Sport | Rugby league

Passionate Māori rugby league supporter gains NRL agent accreditation

Rangatahi rugby league hopefuls in Aotearoa now have a familiar face in their corner with a passionate supporter of Māori Rugby League becoming an accredited NRL agent.

Ngahina Capper (Te Āti Awa) received his official accreditation under the Rugby League Accredited Player Agent Scheme on last week. It means he can advocate and negotiate on behalf of players and their whānau.

“I’m excited because it’s indigenous-led, it’s Māori led. My ethos is driven by my values and connections to our culture. I’m excited about what that can bring to the sport sector, the rugby league sector in that space.”

There are more than 140 accredited agents, with a handful of Māori including the likes of former Kiwi players Tyran Smith and Bryson Goodwin but Taranaki-based Capper is believed to be the only Māori agent based in regional Aotearoa.

Capper believes that will help him work with whānau navigating their way through becoming a professional athlete, which often means having to leave home and move to large cities like Auckland, Sydney, Melbourne or Brisbane.

“I understand regional people and people from the bush, from the country because we are uniquely different and I understand those big shifts to the big cities and everything that comes with that.

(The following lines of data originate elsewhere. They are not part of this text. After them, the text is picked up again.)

Relaxed crystal structures

Ba4PtSe3 (I4/mmm), relaxed in r2SCAN+rVV10:
{"group": "I4/mmm", "cell": {"a": 6.548, "c": 13.084}, "sites": [["Ba", "4c", 0, 0.5, 0], ["Ba", "4e", 0, 0, 0.2445], ["Pt", "2a", 0, 0, 0], ["Se", "2b", 0, 0, 0.5], ["Se", "4d", 0, 0.5, 0.25]]}

Ba4NiSe3 (I4/mmm), relaxed in r2SCAN+rVV10:
{"group": "I4/mmm", "cell": {"a": 6.542, "c": 13.054}, "sites": [["Ba", "4c", 0, 0.5, 0], ["Ba", "4e", 0, 0, 0.2448], ["Ni", "2a", 0, 0, 0], ["Se", "2b", 0, 0, 0.5], ["Se", "4d", 0, 0.5, 0.25]]}

Ba4AsSe3 (I4/mmm), relaxed in r2SCAN+rVV10:
{"group": "I4/mmm", "cell": {"a": 6.602, "c": 13.334}, "sites": [["Ba", "4c", 0, 0.5, 0], ["Ba", "4e", 0, 0, 0.2539], ["As", "2a", 0, 0, 0], ["Se", "2b", 0, 0, 0.5], ["Se", "4d", 0, 0.5, 0.25]]}

Ba4PdSe3 (P-6m2), relaxed in r2SCAN+rVV10:
{"group": "P-6m2", "cell": {"a": 4.634, "c": 30.403}, "sites": [["Ba", "1a", 0, 0, 0], ["Pd", "2h", "1/3", "2/3", 0.0519], ["Ba", "2i", "2/3", "1/3", 0.1188], ["Se", "2g", 0, 0, 0.182], ["Ba", "2h", "1/3", "2/3", 0.2452], ["Se", "2i", "2/3", "1/3", 0.3084], ["Ba", "2g", 0, 0, 0.3717], ["Se", "2h", "1/3", "2/3", 0.4348], ["Ba", "1f", "2/3", "1/3", 0.5]]}

Sr4PdSe3 (R-3m), relaxed in r2SCAN:
{"group": "R-3m", "cell": {"a": 4.413, "c": 43.636}, "sites": [["Pd", "3a", 0, 0, 0], ["Sr", "6c", 0, 0, 0.125], ["Se", "6c", 0, 0, 0.25], ["Sr", "6c", 0, 0, 0.375], ["Se", "3b", 0, 0, 0.5]]}

Sr4PdSe3 (R-3m), relaxed in r2SCAN+rVV10:
{"group": "R-3m", "cell": {"a": 4.387, "c": 43.409}, "sites": [["Pd", "3a", 0, 0, 0], ["Sr", "6c", 0, 0, 0.125], ["Se", "6c", 0, 0, 0.2501], ["Sr", "6c", 0, 0, 0.3749], ["Se", "3b", 0, 0, 0.5]]}

Sr4PdSe3 (R-3m), relaxed in r2SCANh:
{"group": "R-3m", "cell": {"a": 4.413, "c": 43.635}, "sites": [["Pd", "3a", 0, 0, 0], ["Sr", "6c", 0, 0, 0.125], ["Se", "6c", 0, 0, 0.25], ["Sr", "6c", 0, 0, 0.375], ["Se", "3b", 0, 0, 0.5]]}

Ca4PdSe3 (R-3m), relaxed in r2SCAN+rVV10:
{"group": "R-3m", "cell": {"a": 4.148, "c": 41.164}, "sites": [["Pd", "3a", 0, 0, 0], ["Ca", "6c", 0, 0, 0.125], ["Se", "6c", 0, 0, 0.2499], ["Ca", "6c", 0, 0, 0.3752], ["Se", "3b", 0, 0, 0.5]]}

Sr4PdSe3 (Cmcm), relaxed in r2SCAN+rVV10:
{"group": "Cmcm", "cell": {"a": 4.357, "b": 49.331, "c": 4.424}, "sites": [["Pd", "4c", 0, 0.017, 0.25], ["Sr", "4c", 0, 0.4688, 0.25], ["Sr", "4c", 0, 0.0905, 0.25], ["Se", "4c", 0, 0.4073, 0.25], ["Se", "4c", 0, 0.1546, 0.25], ["Sr", "4c", 0, 0.3447, 0.25], ["Sr", "4c", 0, 0.2182, 0.25], ["Se", "4c", 0, 0.2815, 0.25]]}

Sr4PdSe3 (P-6m2), relaxed in r2SCAN+rVV10:
{"group": "P-6m2", "cell": {"a": 4.382, "c": 28.963}, "sites": [["Sr", "1a", 0, 0, 0], ["Pd", "2h", "1/3", "2/3", 0.0548], ["Sr", "2i", "2/3", "1/3", 0.1219], ["Se", "2g", 0, 0, 0.1845], ["Sr", "2h", "1/3", "2/3", 0.2471], ["Se", "2i", "2/3", "1/3", 0.3096], ["Sr", "2g", 0, 0, 0.3722], ["Se", "2h", "1/3", "2/3", 0.4348], ["Sr", "1f", "2/3", "1/3", 0.5]]}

Whānau as important as player

“And so being able to be there for those who aren’t necessarily exposed to top-level footy all the time but have the raw ability and talent to take their game to another level, that can only be good for our whānau in the regions.”

While players are not required to engage agents to negotiate contracts with clubs, only agents accredited under the NRL scheme or close family members can negotiate on behalf of players.

Rising stars often attract interest from agents hopeful they have uncovered the next superstar and subsequent large payments.

Capper has more than 15 years’ experience in governance, coaching and managing rugby league teams and competitions in Aotearoa, Sydney and Perth, especially within Māori communities.

He hopes that familiarity will help young players and their whānau feel comfortable as they chase their dreams. He says the whānau will be as important in his dealings as the player themselves.

“Whānau centric, that’s being tikanga-led, values-led, being grounded in who we are, understanding how important our cultural connection is, regardless of wherever we go.

Personal experience

“It’s also about giving back like that kind of circular economy where we mahi tahi and it comes back and supports the next rangatahi that come through.”

Capper also has recent experience of dealing with NRL negotiations and player agents as his 18-year-old son, Kahu, recently signed with the Warriors.

“It’s very overwhelming because all of a sudden, out of nowhere, you’ve got everyone contacting you. Different clubs, different agents and it can be very overwhelming. We’ve been through the ebbs and flows that come with moving from Aotearoa to Australia, a young boy from Taranaki into Sydney City and Bondi and everything that comes with.

“Contract negotiations and stuff like that - a lot of our whānau aren’t familiar with that, so being able to be there and support them in those spaces is really important.”